LEGO Architecture sets tend to be on the larger side. Still, they can range in size from a few hundred pieces to a few thousand. If you want a fairly easy LEGO Architecture set that you can finish within a few hours, at most, look for a model with between 300 and 600 pieces. If you're looking for a challenging set that might take a full day or a few evenings to complete, opt for a set with around 2,000 to 3,000 pieces. Of course, everyone builds LEGO at their own pace, so these times are merely guidelines.
Before purchasing a LEGO Architecture set, it's worth checking the overall dimensions when completed. This is particularly important if you plan to keep it assembled and display it, perhaps on a LEGO table. Some sets are so large that you might have trouble finding somewhere they will fit. Others are much smaller than they look from the pictures, so you could be disappointed if you're expecting something grand and imposing.
Although you can often get a rough idea of how large a finished LEGO set will be from the number of pieces, it can be misleading, since some sets have a huge number of tiny pieces, whereas others have fewer pieces but many of those pieces are extra-large ones. The only way of knowing the exact dimensions is to check the product description.
The majority of LEGO Architecture sets are aimed at older LEGO fans, so they tend to be more difficult to assemble than your average LEGO set. You may find they have more pieces, troublesome smaller pieces, or more complex instructions than LEGO sets designed for younger children. As a rule, you can guess the difficulty of a LEGO Architecture set by checking the minimum age recommendation. Those recommended for ages 16 and up are generally more complex than those recommended for ages 12 and up, for instance.
How much do you need to spend on a LEGO Architecture set? Prices generally vary depending on the overall size and complexity of the set. Typically, sets cost anywhere from $30 to $350. That said, these prices only hold true when a set is still in production. Some LEGO Architecture sets become highly collectible once they've been discontinued and fetch over $1,000.
The most inexpensive LEGO Architecture sets generally have between 300 and 600 pieces and cost roughly $30 to $50.

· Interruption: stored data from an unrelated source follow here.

Calculated properties

formula & symmetry & case & method & remark & equilibrium activation energy of diffusion by W vacancies, from its most stable site (W-rich) [eV] & equilibrium activation energy of diffusion by W vacancies, from its most stable site (C-rich) [eV] \\
\hline
CW & P-6m2 & solute Na atoms, element-rich limits at μ_i = μ_i(pure element) or where a vacancy formation energy reaches zero, other compounds neglected & PBEsol on r²SCAN geometries & the same calculation in r2SCAN missed its lab check; may not be converged with the cell's size; this route is in doubt & 9.47 & 8.98 \\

First-principles data

crystal, symmetry, method, excess enthalpy over a mechanical mixture of Fm-3m LaTe and Fm-3m PbTe [meV atom⁻¹]
LaPbTe2, P4/mmm, PET-OMAD-S (machine-learned potential), 27.61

Simulation summary

[r2SCAN] Ti6GeSi2 [#189]: 3d-projected electron count per Ti site in the occupied bands = 3.0, mean energy of the filled titanium 3d states measured from the Fermi level = -1.40 eV, 4s-projected electron count per Ge site in the occupied bands = 1.3, mean energy of the filled germanium 4s states measured from the Fermi level = -9.24 eV, 4p-projected electron count per Ge site in the occupied bands = 3.3, mean energy of the filled germanium 4p states measured from the Fermi level = -3.05 eV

In this range, LEGO Architecture sets have roughly 600 to 1,000 pieces and cost in the $50 to $100 range.
The most expensive LEGO Architecture sets feature somewhere in the region of 1,000 to 3,000 pieces (though occasionally more) and cost approximately $100 to $350.
Decide whether you want to recreate famous buildings or create your own. Most options are to recreate existing landmarks, but LEGO Architecture studio sets contain a range of bricks and an architecture guide for making your own buildings.
Consider who you're buying for. It's simpler if you’re choosing a LEGO Architecture set for yourself, but if you're buying one as a gift, you must consider the age, interests, and skill level of the gift-receiver. There's no point buying a set featuring the Great Wall of China for someone who's only interested in modern architecture, for instance.
Think about whether you'll want to display your LEGO Architecture set when it's completed. If so, you can buy special LEGO display cases, or pick a shelf or surface where it's unlikely to get knocked or disturbed.
Double-check the LEGO Architecture set you're buying is genuine. There are fakes out there, and they can be convincing. Buying from a trusted retailer will help.